### Task objective
According to the graffiti text, why did the writer begin to work with graffiti? Please answer in one sentence.

But yeah, ain't graff just for "us?" Get the fuck over it. If all you can say to anyone else is a bend in a letter or a well-made mop, your shit is shallow, and chances are, you are as well. Of course graffiti speaks to "us" louder than it does to others. That's the case with anything that requires a wide knowledge base. Architecture is going to speak more loudly to architects, but we all live in it. If an architect makes work that is only for the people he respects, and not in any way for the people who interact with it on a daily basis, they are truly selfish.

 

Over time, I've come to feel the same way about a lot of graffiti. It makes no effort to branch out of the comfortable, familiar steakhead world of lettered curves and booming spots. If that's all graffiti is to you, fine, but you're a shallow writer. I've met a lot of exceptional writers who have done exceptional work, I've been quite lucky. The quality that they all share, in some capacity, is that they all have a broader picture in their minds, a wider world view, and a sense that what they are doing is bigger than themselves and their scene. This goes for ghetto writers and new breed rich kid art schoolers.

 

I began to work with graffiti because I saw it as the best medium to work with in the public eye. Over time, I have come to feel that it isn't the best medium for public expression, but one of them. There are times when traditional graffiti is purely selfish and speaks to nobody except its own ego.

 

What is ultimately going to be the great test of graffiti in terms of history is whether or not it forms connections and relations with the rest of the world and its arts, cultures, and histories. Good work that stands the test of time is always intellectually grounded in its own traditions and the traditions that spawned it, and it reaches outwards and forwards to the future. From what I've seen of graffiti's reach throughout the world, I'm optimistic that graffiti will prove to be a memorable contribution to our own era. But whether or not graffiti makes it as anything other than a sad, sardonic me-era statement of a closed, cynical youth, is going to take some positive contribution from us all.

### Provided data
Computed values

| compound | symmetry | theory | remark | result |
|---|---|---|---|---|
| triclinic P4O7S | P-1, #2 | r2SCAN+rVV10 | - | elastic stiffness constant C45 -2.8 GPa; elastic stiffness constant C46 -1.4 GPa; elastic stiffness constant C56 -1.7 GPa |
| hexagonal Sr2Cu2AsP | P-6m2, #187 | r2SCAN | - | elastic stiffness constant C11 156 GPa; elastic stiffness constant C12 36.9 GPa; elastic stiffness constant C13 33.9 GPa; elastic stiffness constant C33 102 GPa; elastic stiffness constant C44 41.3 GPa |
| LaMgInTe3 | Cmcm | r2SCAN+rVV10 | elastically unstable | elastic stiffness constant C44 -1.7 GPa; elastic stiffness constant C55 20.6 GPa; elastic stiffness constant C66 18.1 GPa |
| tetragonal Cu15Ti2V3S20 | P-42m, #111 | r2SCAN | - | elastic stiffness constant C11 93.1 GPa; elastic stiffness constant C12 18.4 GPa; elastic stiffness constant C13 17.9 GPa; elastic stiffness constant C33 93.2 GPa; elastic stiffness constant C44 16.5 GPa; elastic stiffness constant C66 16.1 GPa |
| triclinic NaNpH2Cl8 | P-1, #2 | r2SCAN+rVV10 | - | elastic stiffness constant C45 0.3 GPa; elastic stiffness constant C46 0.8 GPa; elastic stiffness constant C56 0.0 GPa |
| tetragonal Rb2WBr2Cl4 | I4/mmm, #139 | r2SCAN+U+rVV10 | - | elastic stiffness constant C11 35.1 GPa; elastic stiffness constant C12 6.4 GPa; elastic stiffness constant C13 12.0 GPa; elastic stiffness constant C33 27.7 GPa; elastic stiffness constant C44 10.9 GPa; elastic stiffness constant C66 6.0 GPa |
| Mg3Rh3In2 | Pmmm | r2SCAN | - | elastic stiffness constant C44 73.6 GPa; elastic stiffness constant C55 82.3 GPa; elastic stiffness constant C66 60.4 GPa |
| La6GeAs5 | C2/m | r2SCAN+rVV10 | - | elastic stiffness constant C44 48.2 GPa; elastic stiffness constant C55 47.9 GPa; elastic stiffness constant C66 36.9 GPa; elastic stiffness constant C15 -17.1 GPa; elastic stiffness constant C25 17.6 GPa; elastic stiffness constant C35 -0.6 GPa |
---
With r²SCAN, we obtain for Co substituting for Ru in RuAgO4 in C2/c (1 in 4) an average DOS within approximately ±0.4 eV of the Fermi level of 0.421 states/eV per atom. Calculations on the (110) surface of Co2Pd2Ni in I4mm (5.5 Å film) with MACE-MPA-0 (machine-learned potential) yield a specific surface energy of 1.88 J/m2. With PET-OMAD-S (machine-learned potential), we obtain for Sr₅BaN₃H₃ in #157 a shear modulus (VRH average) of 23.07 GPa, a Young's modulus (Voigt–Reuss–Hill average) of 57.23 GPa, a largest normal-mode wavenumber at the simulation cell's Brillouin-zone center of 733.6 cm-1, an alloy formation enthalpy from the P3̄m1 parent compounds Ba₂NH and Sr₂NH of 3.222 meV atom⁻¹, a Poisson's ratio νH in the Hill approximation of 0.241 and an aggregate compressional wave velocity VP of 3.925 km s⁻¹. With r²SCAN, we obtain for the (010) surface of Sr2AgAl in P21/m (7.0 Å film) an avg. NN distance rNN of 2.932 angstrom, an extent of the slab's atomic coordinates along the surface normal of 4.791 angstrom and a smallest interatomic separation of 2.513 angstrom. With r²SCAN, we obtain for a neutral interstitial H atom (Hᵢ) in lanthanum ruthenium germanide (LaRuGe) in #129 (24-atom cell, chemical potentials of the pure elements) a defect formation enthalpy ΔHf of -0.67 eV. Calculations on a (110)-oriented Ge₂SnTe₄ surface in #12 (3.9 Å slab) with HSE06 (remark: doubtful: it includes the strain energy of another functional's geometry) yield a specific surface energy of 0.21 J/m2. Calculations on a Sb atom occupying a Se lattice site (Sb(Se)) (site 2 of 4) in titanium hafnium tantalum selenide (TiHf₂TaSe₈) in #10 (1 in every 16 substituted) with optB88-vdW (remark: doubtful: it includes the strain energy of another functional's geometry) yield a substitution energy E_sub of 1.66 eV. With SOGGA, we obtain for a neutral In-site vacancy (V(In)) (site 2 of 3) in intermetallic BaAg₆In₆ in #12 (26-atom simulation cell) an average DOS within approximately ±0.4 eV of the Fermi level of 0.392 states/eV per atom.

### Task result
The writer saw it as the best medium to work with in the public eye.